• **Aim of the task**:
List every person named in the message about self-governance, signature included, giving each name once and in order of first appearance.

• **Exercise text**:
§

You ask what Keith meant by "self-governance." Funny, but I was going to
ask you the same thing, as you used the term in the first line of your post
- "before we celebrate our capacity for Gibson’s idea of
self-governance...." I read Keith's use of the term as simply referring to
your use of it.

I took (or perhaps mis-took) your use of the term as referring to
"governance" of an organization by its own members, which is how I read
Bob's interpretation of Gibson.

In any case, it seems to me that your post was a pretty good example of
what Bob wrote about:
"Such an approach to governance both allows and expects all members, again
over time and especially with careful deliberation, to continuously examine
and re-examine those principles and their decision consequences, and
gradually and reflectively (not reflexively) adjust them as they see fit."
Assuming I'm correct in my interpretation, then I thank you for your
contribution to helping the community re-examine and adjust our principles.

\V/_  /fas

*Prof. Filippo A. Salustri, Ph.D., P.Eng.*
Email: [log in to unmask]
Web: http://deseng.ryerson.ca/~fil/
ORCID: 0000-0002-3689-5112 <http://orcid.org/0000-0002-3689-5112>
"Time flies like an arrow. Fruit flies like a banana."

§

• **Exercise data**:
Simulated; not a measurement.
{"formula": "C14H14Cu2I2N4", "space_group": "C2/c", "property": "relaxed structure and formation energy", "method": {"name": "r²SCAN+rVV10", "program": "dft", "known_error": "On molecular and organic crystals with hydrogen in our tests, none with a Hubbard U, it put 14 formation energies 0.1 eV per atom below their measured enthalpies, and made volumes 5% too small, on average. Its competing phases and elements may have used any of our builds. Put on one zero, their energies agreed within 0.13 meV per atom in nine of ten, but about one magnetic run in fifty ended in another state."}, "notes": ["The values with spin–orbit coupling rest on a further run, with no atom moved. All the others leave it out.", "The hull is built from a list of measured and predicted phases of these elements, in the same method. Most of those were relaxed by a learned potential and then loosely by DFT, which in a few left the potential's cell as it was.", "In our tests the cohesive energies of 22 transition metals missed by 0.4 eV per atom on average, and a compound carries its elements' errors in proportion.", "The formation energy leaves out zero-point energy, which matters with so much hydrogen.", "An organic compound can lie far above the hull and still keep, since its bonds change only over high barriers.", "The groups are judged by their atoms' distances, and leave out bonds to metals.", "A label such as Cu1 counts that element's sites, in the structure's order.", "The formation energy is relative to fcc Cu, graphite, N₂ molecules, H₂ molecules and solid I₂.", "Our list of phases has no other structure of this formula, so none was compared.", "r²SCAN binds monovalent Cu in halides too weakly against divalent Cu and the metal, by 0.3 to 0.5 eV for each Cu atom in our tests against measurement. So it makes the real CuCl, CuBr and CuI unstable, and halides with less Cu too stable.", "r²SCAN+rVV10 puts Cu's and Ag's filled d levels too high, so such a compound's gap is typically 0.6 to 1.1 eV too narrow, and can close."], "structure": {"cell": {"a": 9.278, "b": 13.716, "c": 13.859, "beta": 105.63}, "sites": [["Cu", "4e", 0, 0.0122, 0.25], ["Cu", "4e", 0, 0.201, 0.25], ["C", "8f", 0.0027, 0.2371, 0.9945], ["C", "8f", 0.0049, 0.319, 0.4404], ["C", "8f", 0.0507, 0.3992, 0.303], ["C", "8f", 0.071, 0.0785, 0.5725], ["C", "8f", 0.077, 0.151, 0.5044], ["C", "8f", 0.0859, 0.2451, 0.9246], ["C", "8f", 0.0923, 0.1668, 0.8633], ["N", "8f", 0.0138, 0.0842, 0.8629], ["N", "8f", 0.0301, 0.3099, 0.3544], ["H", "8f", -0.0109, 0.3916, 0.4692], ["H", "8f", 0.0299, 0.4648, 0.3425], ["H", "8f", 0.1363, 0.0123, 0.577], ["H", "8f", 0.1451, 0.1417, 0.4526], ["H", "8f", 0.1465, 0.3112, 0.9179], ["H", "8f", 0.1672, 0.4008, 0.2996], ["H", "8f", 0.1596, 0.1707, 0.8104], ["I", "8f", 0.2501, 0.1095, 0.2687]], "relaxed_in": "r²SCAN+rVV10", "before_relaxation": {"source": "a measured one from the Crystallography Open Database", "space_group": "C2/c", "cell": {"a": 9.789, "b": 13.647, "c": 13.969, "beta": 106.05}, "sites": [["Cu", "4e", 0, 0.0067, 0.25], ["Cu", "4e", 0, 0.2036, 0.25], ["C", "8f", 0.0023, 0.2473, 0.9951], ["C", "8f", 0.0086, 0.3299, 0.4401], ["C", "8f", 0.0485, 0.4085, 0.3017], ["C", "8f", 0.0655, 0.0877, 0.5724], ["C", "8f", 0.0719, 0.1616, 0.5052], ["C", "8f", 0.0825, 0.2551, 0.9276], ["C", "8f", 0.0881, 0.1774, 0.8671], ["N", "8f", 0.0144, 0.0946, 0.8642], ["N", "8f", 0.0276, 0.3199, 0.3549], ["H", "8f", 0.001, 0.3931, 0.4632], ["H", "8f", 0.0298, 0.4659, 0.3373], ["H", "8f", 0.119, 0.0312, 0.5732], ["H", "8f", 0.1263, 0.1531, 0.4607], ["H", "8f", 0.1318, 0.3125, 0.9235], ["H", "8f", 0.1464, 0.4117, 0.2992], ["H", "8f", 0.1471, 0.1825, 0.8254], ["I", "8f", 0.2354, 0.1087, 0.2704]]}}, "values": {"formation_energy_eV_per_atom": -0.016, "energy_above_hull_meV_per_atom": 231, "cohesive_energy_eV_per_atom": 4.77, "band_gap_eV": 1.07, "gap_is_direct": true, "least_direct_gap_eV": 1.07, "density_g_per_cm3": 2.42, "volume_Å3_per_atom": 11.8, "magnetic_order": "none", "formation_energy_with_spin_orbit_eV_per_atom": -0.015, "band_gap_with_spin_orbit_eV": 1.05, "least_direct_gap_with_spin_orbit_eV": 1.05, "covalent_groups_of_non_metals_per_formula_unit": {"C14H14N4": 1}, "dimensions_of_bonding": 1, "is_polar": false, "nearest_neighbours_Å": {"C–H": 1.08, "C–N": 1.28, "C–C": 1.38, "Cu–N": 2.03, "Cu–I": 2.59}, "neighbours": {"Cu1 and Cu2": "2 N at 2.03 to 2.05 Å (86 to 98° apart), 1 Cu at 2.59 Å and 2 I at 2.59 to 2.63 Å [CuN₂I₂, with angles of 86 to 122°]", "C1": "3 C (2 at 1.40 and 1 at 1.46 Å)", "C2, C4 and C7": "1 H at 1.08 to 1.10 Å, 1 N at 1.28 to 1.35 Å and 1 C at 1.38 to 1.46 Å (N–C–C 123 to 124°)", "C3": "2 H at 1.09 and 1.10 Å (108° apart), 1 N at 1.46 Å and 1 C at 1.52 Å (N–C–C 110°)", "C5 and C6": "1 H at 1.08 Å and 2 C at 1.38 to 1.40 Å (C–C–C 119°)", "N1": "2 C at 1.34 and 1.35 Å (117° apart) and 1 Cu at 2.03 Å", "N2": "2 C at 1.28 and 1.46 Å (117° apart) and 1 Cu at 2.05 Å", "H1, H2, H3, H4, H5, H6 and H7": "1 C at 1.08 to 1.10 Å", "I": "2 Cu at 2.59 and 2.63 Å (60° apart)"}, "shortest_distances_of_other_pairs_Å": {"Cu–C": 2.82}, "lowest_mixture_of_other_formulas": [{"formula": "C", "share_of_atoms": 0.389}, {"formula": "NH4I", "space_group": "P4/nmm", "share_of_atoms": 0.333, "formation_energy_eV_per_atom": -0.499, "structure_is_from": "the Materials Project"}, {"formula": "NH3", "space_group": "P2_13", "share_of_atoms": 0.222, "formation_energy_eV_per_atom": -0.365, "structure_is_from": "the Materials Project"}, {"formula": "Cu", "share_of_atoms": 0.056}], "energy_above_that_mixture_meV_per_atom": 231}, "measured": ["Measured at 298 K: a = 9.789 Å, b = 13.647 Å, c = 13.969 Å and β = 106.05° (Inorganica Chimica Acta 404, 131, 2013; COD 1517751). The relaxed volume is 5.3% smaller. In the measured cell, the relaxed fractional coordinates put every atom but H within 0.17 Å of its measured place, and every H within 0.32 Å. A measured place of H is often rough, above all where it was found with X-rays, which hardly see H and put it too near the atom that it is bonded to."], "notes_on_the_results": {"notes": ["DFT reaches this structure both by itself and after a learned potential has taken the relaxation's first steps. No distortion of lower symmetry was looked for, except any that an order of spins or orbitals brings, so the crystal may be unstable against one.", "Its volume ends 5% smaller than in the measured structure from which it began. The calculation leaves out thermal and zero-point expansion.", "Through its 2 N and 2 I, each Cu shares an edge with 1 Cu. That count leaves out C.", "The strongest bonds, judged by their lengths, form chains, and the shortest contact between those is H–H at 2.45 Å. Between atoms other than H it is C–C at 3.20 Å.", "No moments survive from a start with parallel spins.", "The band gap is direct, at a point near k = (0.47, 0, −0.47). The valence bands are as high at the zone-boundary point k = (0, 1, 0), to within 0.01 eV. The conduction bands are as low at a point near k = (0.29, 0, −0.5), to within 0.01 eV. Here k is in the reciprocal axes of the conventional cell."]}, "run_times": {"relaxation_and_ground_state": ["The learned potential PET-MAD, first guess at the structure, which DFT may not use (72 atoms): 34 s on 4 vCPUs (AMD EPYC).", "r²SCAN+rVV10 single point, 3 runs (72 atoms): from 10 s (8 k-points) to 34 s (12 k-points, spin-polarised) on 16 vCPUs (Intel Xeon), summing to 61 s.", "r²SCAN+rVV10 relaxation, 5 runs (72 atoms): from 13 s (12 k-points, 2 steps) to 1.7 min (12 k-points, 17 steps) on 16 vCPUs (Intel Xeon), summing to 3.4 min.", "r²SCAN+rVV10 single point with band energies, 2 runs (72 atoms, 12 k-points): 31 s (bands at 58 k-points) and 43 s (bands at 33 k-points) on 16 vCPUs (Intel Xeon).", "r²SCAN+rVV10+SOC single point with band energies (72 atoms, 8 k-points, bands at 13 k-points): 43 s on 16 vCPUs (Intel Xeon).", "Together these used 1.7 vCPU-hours."]}}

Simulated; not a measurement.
{"formula": "BaTm2CuO5", "space_group": "Pnma", "property": "relaxed structure and ground state", "method": {"name": "PBE", "program": "our DFT code", "in_general": "The crystal is relaxed with density functional theory in our DFT code, a plane-wave PAW code, using PBE, a GGA functional, with spin. DFT starts from a learned potential's guess (PET-MAD or PET-OMat) where that lies near the starting structure, and from the starting structure too where the guess goes far. A few collinear magnetic orders are tried wherever a moment survives, and the relaxation keeps the starting symmetry unless such an order lowers it. All this is at 0 K, for perfectly ordered crystals, without zero-point energy, spin–orbit coupling, a Hubbard U or long-range dispersion forces.", "caveats": ["Tm's empty 4f level may really lie below the conduction band, and narrow the gap.", "Holding 4f in the core can leave false steps in formation energy against La and Lu, which keep it in the valence. We haven't measured them in PBE. A frozen 4f shell overstates the lanthanides' contraction. In our r²SCAN tests against measured cells, insulators' volumes were typically 2% too large with Pr or Nd and 1 to 2% too small with Dy to Tm, against 0.5% too large with Y, La or Lu.", "Our PAW files hold the 4f electrons of Tm in the core, as those of a trivalent ion, so its 4f moments and levels are left out unless a method treats that shell by name."]}, "notes": ["Tm is calculated as trivalent, with its 4f electrons held in the core, so their moment and levels are left out. Its PAW file is pslibrary's, regenerated by Quantum ESPRESSO 7.5's atomic code with an added f projector that was set by agreement with VASP.", "Holding 4f in the core can leave false steps in formation energy against La and Lu, which keep it in the valence. We haven't measured them in PBE. A frozen 4f shell overstates the lanthanides' contraction. In our r²SCAN tests against measured cells, insulators' volumes were typically 2% too large with Pr or Nd and 1 to 2% too small with Dy to Tm, against 0.5% too large with Y, La or Lu. Tm's empty 4f level may really lie below the conduction band, and narrow the gap."], "structure": {"cell": {"a": 12.101, "b": 5.638, "c": 7.141}, "sites": [["Ba", "4c", 0.0956, 0.25, 0.069], ["Tm", "4c", 0.2132, 0.25, 0.6138], ["Tm", "4c", 0.4261, 0.25, 0.8973], ["Cu", "4c", 0.3391, 0.25, 0.2818], ["O", "4c", 0.3998, 0.25, 0.5868], ["O", "8d", 0.0682, 0.5037, 0.6594], ["O", "8d", 0.2279, 0.0022, 0.3577]], "relaxed_in": "PBE", "starting_structure": "a calculated one from the Materials Project", "before_relaxation": {"space_group": "Pnma", "cell": {"a": 12.129, "b": 5.649, "c": 7.139}, "sites": [["Ba", "4c", 0.0961, 0.25, 0.0691], ["Tm", "4c", 0.213, 0.25, 0.6134], ["Tm", "4c", 0.4261, 0.25, 0.8972], ["Cu", "4c", 0.3392, 0.25, 0.2818], ["O", "4c", 0.3989, 0.25, 0.5869], ["O", "8d", 0.0682, 0.5034, 0.6592], ["O", "8d", 0.2277, 0.0021, 0.3574]]}}, "values": {"volume_Å3_per_atom": 13.53, "density_g_per_cm3": 8.43, "formation_energy_eV_per_atom": -2.729, "band_gap_eV": 0.84, "least_direct_gap_eV": 0.84, "magnetic_order_without_4f_moments": "antiferromagnetic", "net_spin_moment_without_4f_moments_μB_per_formula_unit": 0.0, "largest_atomic_spin_moment_without_4f_moments_μB": 0.54}, "notes_on_the_results": {"notes": ["Relaxed BaTm₂CuO₅: space group Pnma, 36 atoms in the primitive cell, 13.53 Å³ per atom, 8.43 g/cm³", "Neighbours: Ba has 11 O at 2.62 to 3.27 Å and 2 Cu at 3.28 and 3.32 Å. Tm1 has 7 O at 2.27 to 2.36 Å. Tm2 has 7 O at 2.24 to 2.36 Å and 1 Cu at 2.94 Å. Cu has 5 O (2 at 1.99, 2 at 2.01 and 1 at 2.30 Å) and 2 Tm at 2.82 and 2.94 Å [CuO₅ square pyramid]. O1 has 2 Tm at 2.24 and 2.27 Å, 1 Cu at 2.30 Å and 3 Ba (1 at 2.62 and 2 at 2.82 Å). O2 and O3 have 1 Cu at 1.99 to 2.01 Å, 3 Tm at 2.27 to 2.36 Å and 2 Ba at 2.96 to 3.27 Å. The shortest Tm–Tm distance is 3.28 Å, Ba–Tm 3.55 Å and Ba–Ba 3.78 Å.", "Formation energy: −2.729 eV per atom, from bcc Ba (space group Im-3m), hcp Tm (space group P6_3/mmc), fcc Cu (space group Fm-3m) and O₂ molecules.", "Magnetism: antiferromagnetic, with no net moment. Spins are opposed in half of the Cu–Cu pairs at 5.03 Å and in all at 5.64 Å. The spins form alternating (011) layers, 4.4 Å apart. The moments within atomic spheres, whose radii are about 0.4 of each atom's shortest bond and so grow with it, are Cu ±0.54, O2 ±0.08, O3 ±0.09 μB. Tm's 4f moment is left out, since its 4f electrons are held in the core.", "This is the lowest state found from 14 collinear starts. On the structure relaxed from parallel spins, rougher runs with fewer k-points give the states these energies in meV per Cu, by the share of Cu–Cu pairs that are opposed: this order (half at 5.03 Å, half at 5.73 Å, none at 6.07 Å and all at 7.14 Å), −20; half at 5.03 Å, half at 5.73 Å, none at 6.07 Å and none at 7.14 Å, −20; half at 5.03 Å, half at 5.73 Å, half at 6.07 Å and all at 7.14 Å, −15.2; half at 5.03 Å, half at 5.73 Å, half at 6.07 Å and none at 7.14 Å, −15.2; all at 5.03 Å, none at 5.73 Å, all at 6.07 Å and none at 7.14 Å, −12.0; parallel, 0. With the full k-points, and relaxed only where that promised a gain, this state lies 21 meV per Cu below parallel spins. Relaxing this order promised next to no gain, so its structure is the one to which the parallel start relaxed. The list leaves out further states, from −14.9 up.", "Band gap (PBE): 0.84 eV, direct. That is in the zone of the magnetic cell, which is twice as large as the crystal's primitive cell and folds its bands."]}, "run_times": {"this_calculation": ["The learned potential PET-OMat, first guess at the structure, which DFT may not use (36 atoms): 10 s on 4 vCPUs (AMD EPYC).", "Our DFT code, PBE single point, 11 runs (36 atoms): from 15 s (24 k-points, light settings) to 79 s (24 k-points, spin-polarised) on 4 vCPUs (AMD EPYC), summing to 8.6 min.", "Our DFT code, PBE single point, 12 runs (spin-polarised): from 17 s (72 atoms, 12 k-points, light settings) to 1.9 min (72 atoms, 48 k-points) on 16 vCPUs, summing to 8.2 min.", "Our DFT code, PBE relaxation (36 atoms, 48 k-points, spin-polarised, 10 steps): 8.3 min on 16 vCPUs (Intel Xeon).", "Our DFT code, PBE single point with band energies, 3 runs (72 atoms, 48 k-points, spin-polarised): from 2.9 min (bands at 10 k-points) to 4.6 min (bands at 47 k-points) on 16 vCPUs (AMD EPYC), summing to 12 min.", "Together these used 8.2 vCPU-hours."]}}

§

• **Completed task**:
Keith, Gibson, Bob, Filippo A. Salustri